__REQUIRED ACTIONS__
(A) List every component that the text about convolution operations says is included in the convolution operation device 600 shown in FIG. 6.
(B) Using the text about convolution operations, answer these questions, marking the answers the same way.
(i) Which multiplexer transmits the element X02 of the memory 414 during the first period?
(ii) What is the stride parameter of the convolution operation in the embodiment shown in FIG. 5?
(iii) Which memory stores the elements X02 and X06 of the matrix MX5?

__PASSAGE PROVIDED__
== == ==

During the first period, the multiplexer MUX40 transmits the element X00 of the memory 412 to the register REG40, the multiplexer MUX41 transmits the element X01 of the memory 413 to the register REG41, the multiplexer MUX42 transmits the element X02 of the memory 414 to the register REG42, and the multiplexer MUX43 transmits the element X03 of the memory bank 415 to the register REG43. During the second period, the multiplexer MUX40 transmits the output of the register REG41 (element X01) to the register REG40, the multiplexer MUX41 transmits the output of the register REG42 (element X02) to the register REG41, the multiplexer MUX42 transmits the output of the register REG43 (element X03) to the register REG42, and the multiplexer MUX43 transmits the padding element P to the register REG43. During the third period, the multiplexer MUX40 transmits the output of the register REG41 (element X02) to the register REG40, the multiplexer MUX41 transmits the output of register REG42 (element X03) to the register REG41, the multiplexer MUX42 transmits the output of the register REG43 (padding element P) to the register REG42, and the multiplexer MUX43 transmits the padding element P to the register REG43. During the fourth period, the multiplexer MUX40 transmits the output of the register REG41 (element X03) to the register REG40, the multiplexer MUX41 transmits the output of the register REG42 (padding element P) to the register REG41, the multiplexer MUX42 transmits the output of register REG43 (padding element P) to the register REG42, and the multiplexer MUX43 transmits the padding element P to the register REG43.

FIG. 5 is a schematic diagram of a convolution operation according to another application example. In the embodiment shown in FIG. 5, it is assumed that elements of a matrix MX5 include X00, X01, X02, X03, X04, X05, X06, X07. X08 and X09, elements of a convolution kernel MZ5 include Z00, Z01, Z02 and Z03, a stride parameter of the convolution operation is 2, and a padding parameter of the convolution operation is 0. A number of elements of the matrix MX5 and the convolution kernel MZ5 may be any real number determined according to the actual application. Referring to FIG. 1 and FIG. 5, the memory 210 is used to store the matrix MX5 and the convolution kernel MZ5. Based on the content of the memory 210, the convolution operation circuit 220 may perform a convolution operation to obtain an operation result matrix MY5. Elements of the operation result matrix MY5 include Y00, Y01, Y02 and Y03.

FIG. 6 is a schematic circuit block diagram of a convolution operation device 600 according to another embodiment. The convolution operation device 600 shown in FIG. 6 includes a memory 611, a memory 612, a memory 613, a memory 614, a memory 615 and a convolution operation circuit 620. The memories 611-615 shown in FIG. 6 may be used as one of many implementations of the memory 210 shown in FIG. 1. Referring to FIG. 5 and FIG. 6, the elements Z00-Z03 of the convolution kernel MZ5 are stored in the memory 611. The elements X00, X04, and X08 (first part) of the matrix MX5 are stored in the memory 612, the elements X01, X05, and X09 (second part) of the matrix MX5 are stored in the memory 613, the elements X02 and X06 (third part) of the matrix MX5 are stored in the memory 614, and the elements X03 and X07 (fourth part) of the matrix MX5 are stored in the memory 615. The different parts of the matrix MX5 are stored in different memories 612-615 to avoid redundant storage of element data.

== == ==

__EXERCISE DATA__
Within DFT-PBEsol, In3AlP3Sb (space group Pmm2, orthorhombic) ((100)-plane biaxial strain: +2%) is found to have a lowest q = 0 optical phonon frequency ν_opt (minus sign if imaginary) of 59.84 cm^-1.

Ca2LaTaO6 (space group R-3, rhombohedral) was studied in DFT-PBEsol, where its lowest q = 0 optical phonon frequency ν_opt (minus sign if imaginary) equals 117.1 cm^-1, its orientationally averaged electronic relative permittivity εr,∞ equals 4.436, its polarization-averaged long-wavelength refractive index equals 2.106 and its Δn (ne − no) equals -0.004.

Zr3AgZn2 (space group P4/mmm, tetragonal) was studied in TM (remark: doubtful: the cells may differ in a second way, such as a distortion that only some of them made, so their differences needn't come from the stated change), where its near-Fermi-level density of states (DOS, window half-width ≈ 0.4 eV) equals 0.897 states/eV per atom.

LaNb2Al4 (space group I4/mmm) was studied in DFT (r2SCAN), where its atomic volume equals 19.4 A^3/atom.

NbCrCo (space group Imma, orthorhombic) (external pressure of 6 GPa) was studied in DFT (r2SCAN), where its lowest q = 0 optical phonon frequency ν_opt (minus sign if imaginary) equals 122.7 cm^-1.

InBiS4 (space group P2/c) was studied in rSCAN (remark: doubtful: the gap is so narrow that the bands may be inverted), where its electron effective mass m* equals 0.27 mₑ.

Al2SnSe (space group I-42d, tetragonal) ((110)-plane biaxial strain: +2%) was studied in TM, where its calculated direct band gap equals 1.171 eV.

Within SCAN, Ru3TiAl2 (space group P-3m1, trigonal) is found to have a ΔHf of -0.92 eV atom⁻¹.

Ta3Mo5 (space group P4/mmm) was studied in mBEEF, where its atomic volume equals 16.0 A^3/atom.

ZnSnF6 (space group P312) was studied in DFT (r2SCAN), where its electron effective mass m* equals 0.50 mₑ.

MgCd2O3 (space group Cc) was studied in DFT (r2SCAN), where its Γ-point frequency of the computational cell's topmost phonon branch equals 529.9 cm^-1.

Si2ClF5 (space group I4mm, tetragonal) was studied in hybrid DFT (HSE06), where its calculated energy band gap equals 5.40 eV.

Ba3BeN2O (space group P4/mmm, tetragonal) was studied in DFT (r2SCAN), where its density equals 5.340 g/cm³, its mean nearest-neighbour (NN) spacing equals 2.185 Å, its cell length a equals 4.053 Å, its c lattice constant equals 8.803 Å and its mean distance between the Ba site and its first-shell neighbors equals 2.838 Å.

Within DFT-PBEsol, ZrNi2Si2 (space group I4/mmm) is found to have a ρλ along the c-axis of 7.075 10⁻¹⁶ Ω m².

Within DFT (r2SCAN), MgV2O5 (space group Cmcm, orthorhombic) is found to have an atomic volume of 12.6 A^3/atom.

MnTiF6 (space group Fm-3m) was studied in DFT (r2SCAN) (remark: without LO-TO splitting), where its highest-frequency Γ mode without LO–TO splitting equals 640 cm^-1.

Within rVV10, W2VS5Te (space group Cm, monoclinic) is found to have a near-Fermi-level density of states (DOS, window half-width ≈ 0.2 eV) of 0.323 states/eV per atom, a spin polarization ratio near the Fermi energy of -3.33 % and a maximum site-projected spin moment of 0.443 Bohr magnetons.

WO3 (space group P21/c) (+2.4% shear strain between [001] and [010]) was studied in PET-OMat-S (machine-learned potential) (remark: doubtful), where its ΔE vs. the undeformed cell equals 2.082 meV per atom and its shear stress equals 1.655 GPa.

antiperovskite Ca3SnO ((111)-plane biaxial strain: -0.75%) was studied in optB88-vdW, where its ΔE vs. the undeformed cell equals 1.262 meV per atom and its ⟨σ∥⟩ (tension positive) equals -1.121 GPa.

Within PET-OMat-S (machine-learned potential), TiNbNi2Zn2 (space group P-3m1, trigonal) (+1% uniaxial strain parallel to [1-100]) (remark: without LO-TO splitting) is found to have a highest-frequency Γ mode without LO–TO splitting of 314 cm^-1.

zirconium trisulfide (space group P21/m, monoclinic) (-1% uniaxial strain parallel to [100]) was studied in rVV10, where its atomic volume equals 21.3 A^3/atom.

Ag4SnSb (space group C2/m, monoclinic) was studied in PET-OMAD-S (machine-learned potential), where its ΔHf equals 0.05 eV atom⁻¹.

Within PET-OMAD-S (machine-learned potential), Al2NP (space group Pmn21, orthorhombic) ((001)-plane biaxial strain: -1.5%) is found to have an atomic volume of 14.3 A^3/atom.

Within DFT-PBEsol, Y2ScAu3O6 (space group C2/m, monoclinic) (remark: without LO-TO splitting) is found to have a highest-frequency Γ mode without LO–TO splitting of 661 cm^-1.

== == ==

__OUTPUTS BY TASK__
(A)
- memory 611
- memory 612
- memory 613
- memory 614
- memory 615
- convolution operation circuit 620

(B)
(i) MUX42
(ii) 2
(iii) The memory 614